Tag Data Preparation#

This tutorial aims to guide you through how we prepare raw tag data.

The main goal of this preparation is to ensure that the time stamps are expressed in UTC.

First, we will detail what we mean by ‘’raw data’’. Then, we present what the processing consists in. Finally, we apply it to an example.

Raw Data Description#

We expect the raw data of a given tag id to be located in a specific folder in the GFTS bucket. The latter should have 4 .csv files:

  • For id.csv contains the recorded data as a table entitled by Date Time Stamp, Pressure and Temp.

  • acoustic.csv contains the acoustic detections of the fish (for instance, by stations). In case of no detection, the file is an empty table.

    Otherwise, we expect the columns date_time, deployment_id, deploy_longitude and deploy_latitude.

  • metadata.csv contains information about the tag. It can be any tabular data.

  • tagging_events_id.csv contains the times and positions of the release and recapture events.

    We expect a 2 by 4 tabular file, entitled by event*, time, longitude and latitude. The event* column is the index, whose values describe the events, e.g., ‘’release’’ and ‘’fish death’’. The recapture information can contain nan longitude and latitude values.
= = = = =
→ **To do**:
Do these statements agree with the tutorial on tag data preparation? For each one, reply yes or no and quote the deciding words of the tutorial exactly.
(a) The preparation mainly aims to have the time stamps expressed in local time.
(b) When there is no detection, acoustic.csv is an empty table.
(c) The recapture information must always give numeric longitude and latitude values.

→ **Collected material**:
= = = = =
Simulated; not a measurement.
{"formula": "CsCu2TcCl8", "space_group": "C2/m", "property": "magnetic ordering temperature, exchange couplings and magnons", "method": {"name": "r²SCAN+U+rVV10 (U = 3 eV on Cu) fit to collinear orders' energies, with a classical Monte Carlo", "program": "The DFT code and UppASD 6.0.2", "known_error": "On oxides and fluorides with a U it was mostly too low, and came within a quarter of the measured ordering temperature for 7 of 9 in our first test but only 1 of 11 in a second, where it gave 0.1 to 2 times the measured one, and it was far too high for a ferromagnetic iodide."}, "notes": ["These values belong to the calculated collinear order, which may well not be the real one, and another order would have others.", "The couplings are from the energies of collinear orders, with the relaxed crystal held. 10 runs were made, in cells of up to 24 atoms. The k-meshes have 60 to 72 points.", "The Curie–Weiss temperature is much rougher than an ordering temperature, and can have the wrong sign where couplings compete.", "With the same couplings, quantum spins S would have mean-field and Curie–Weiss temperatures (S + 1)/S times as large as these classical ones.", "With a U the couplings and magnons may still be too strong. Classical spins order too low, which can hide that in the temperature.", "The remaining notes are on the crystal's structure and ground state.", "r²SCAN+U+rVV10 can choose the wrong magnetic order, or give one to a crystal that really has none."], "caution": "Some of these results are doubtful; see the notes after them.", "values": {"curie_temperature_K": null}, "structure": {"cell": {"a": 9.919, "b": 6.763, "c": 9.383, "beta": 101.39}, "sites": [["Cs", "2a", 0, 0, 0], ["Cu", "4i", 0.3727, 0, 0.7033], ["Tc", "2c", 0, 0, 0.5], ["Cl", "4i", 0.2344, 0, 0.484], ["Cl", "4i", 0.3398, 0, 0.9235], ["Cl", "8j", 0.0396, 0.2451, 0.6826]], "relaxed_in": "r²SCAN+U+rVV10 (U = 3 eV on Cu)", "starting_structure": "a calculated one from the Alexandria database"}, "ground_state": {"method": "r²SCAN+U+rVV10", "program": "dft", "energy_above_hull_meV_per_atom": 93, "magnetic_order": "ferromagnetic", "kind_of_order_is_decided_in_this_method": false}, "notes_on_the_results": {"notes": ["The fit is too poor for any of the figures below to be given as a value. Such a misfit comes from couplings of more than two spins, from orbitals that are filled differently in different orders, or from longer couplings than could be fitted.", "They are fitted to E = −Σ J e·e over pairs of unit vectors, so a positive J favours parallel spins. There are 3 couplings, out to 9.4 Å, which take in those of longer bonds. Of the couplings, 2 are too small to tell from none, and taken as none. The fit misses the energies by 8.8 meV per spin, where those energies span 41 meV per spin. The spins are Tc 4.0 μB, by the orders' net moments. In this method it is a metal, whose couplings can reach much further than these cells show, so the fit is rougher than an insulator's.", "The chief couplings in meV, each with the first atom's number of such neighbours: Tc–Tc −8.8 (4 at 6.00 Å).", "All of one atom's couplings add up to: Tc −35.2 meV.", "Cooled in UppASD, the model ends in a spiral or canted state, 35 meV per spin below this order. In that state the Tc–Tc pairs at 6.00 Å that are parallel in this order have a mean cosine of −1.00.", "In a classical Monte Carlo (UppASD) the cooled state orders at 58 K, against 136 K in mean field. That state isn't the collinear order that was calculated. In one direction its order has next to no stiffness, since its layers or chains are hardly coupled or since couplings cancel, and a lone layer or chain of such spins never quite orders. So the Monte Carlo's figure is only an estimate: the temperature at which the order spreads across the finite sample that was simulated, or across one of its layers. Whether and where the real crystal orders would depend on its anisotropy and on quantum fluctuations, which are left out. The Curie–Weiss temperature is −136 K.", "The remaining notes are on the crystal's structure and ground state.", "The magnetic order is undecided, since the lowest states are too close to rank with confidence.", "The crystal has moments on Tc, which has no U, and in our tests on such compounds so narrow a gap in r²SCAN+U+rVV10 was typically a seventh of HSE06's."]}, "run_times": {"this_property": ["r²SCAN+U+rVV10 single point, 10 runs (24 atoms, spin-polarised): from 28 s to 1.7 min (both of those: 72 k-points) on 16 vCPUs, summing to 8.8 min.", "UppASD, classical Heisenberg Monte Carlo temperature scan with the model's ground state (1 spin and 2 couplings per cell, supercells of some thousands of spins): 92 s on 16 vCPUs (AMD EPYC).", "Together these used 2.7 vCPU-hours."]}}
= = = = =
→ **Result for this exercise**:
(a) No: "The main goal of this preparation is to ensure that the time stamps are expressed in UTC."
(b) Yes: "In case of no detection, the file is an empty table."
(c) No: "The recapture information can contain nan longitude and latitude values."